The accomplishment of earning three credits in 12 days is a perk of one of Stony Brook’s newest summer courses, CCS 204, where movie-watching is a requirement. Entitled, “The Stony Brook Film Festival: Films and Contexts,” CCS 204 is an interactive course offered by the Cinema and Cultural Studies department, throughout which students are required to attend the film festival while also attending class, doing reading assignments and maintaining a journal about their experience.
On a typical day, students go to class from 3:30 to 6 p.m. and then attend the festival to watch a total of two short films and two feature length films from 7 to 11:30 p.m. It is also recommended that students attend the festival’s opening and closing night receptions, during which students can meet and mingle with film industry professionals from actors to producers.
CCS 204 is the brainchild of Jacqueline Reich, the undergraduate program director of Stony Brook’s Comparative Literary and Cultural Studies department, CLCS. CCS 204 was developed by Reich and graduate student Hans Staats after they met with Alan Inkles, Julie Greene and Patrick Kelly, the director, marketing director and director of management at Staller Center, respectively.
Reich and Staats succeeded in designing and implementing a course that was “equal parts classroom and hands-on,” said Staats.
Gareth Burghes, a senior majoring in marine science and theater arts, took the course this summer and agrees.
“The best thing about the class is that you get to meet the filmmakers,” Burghes said. “That’s an opportunity…You only need one link to climb up the chain…It’s easily the most beneficial thing.”
Burghes, who is also the president of Stony Brook’s Pocket Theater, took CCS 204 to fulfill one of the university’s DEC requirements. Despite his interest in film and his activity in the Stony Brook theater community, Burghes had not taken a CCS course until this summer. He is glad that he has had the opportunity now, he said.

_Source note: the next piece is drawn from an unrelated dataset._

{"formula": "CaPtAuAl2", "sg": "Fmm2, no. 42", "xc": "HSE12s+SOC", "calculated E_gap [eV]": 0.00}
{"formula": "wurtzite GaP", "sg": "P6_3mc, no. 186", "case": "substitutional Se impurity at the Ga site (Se_{Ga}), 1/24 substitution", "xc": "r²SCAN", "lattice constant a [Å]": 3.857, "unit-cell edge length c [Å]": 6.365, "mean distance between the dopant and its 4 nearest neighbours [Å]": 2.586, "relative change in volume per atom [%]": 1.240}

“It’s a good environment that doesn’t negate anybody’s point especially with movies where anything could be a point,” Burghes said.
But here’s the biased, subjective truth: I am a CCS major, a writer for the Statesman and the author of this article. I have taken this course and met these people, and following is my own experience:
I went to parties and after-parties where I met foreign actors and directors and partook in events from hanging out in hotel rooms listening to universal beats to discussing Walter Benjamin’s “The Work of Art in the Age of Mechanical Reproduction” in pre-dawn hours on cracked lawns with fellow admirers of Allen Ginsberg and Bob Dylan. I managed to have a classmate’s car and not the classmate and also accidentally insult actors while obtaining business cards. In twelve days, I managed to fall in love with a stranger to the extent that I penned a rough draft of a short film about the emotional stunt. Seeking the community experience of a film festival, I set out to find it, and I did. So, my advice to any of the thousands of Stony Brook students who might be interested in three credits in 12 days, is to take the course and enjoy the cinematic ride – if they can handle it.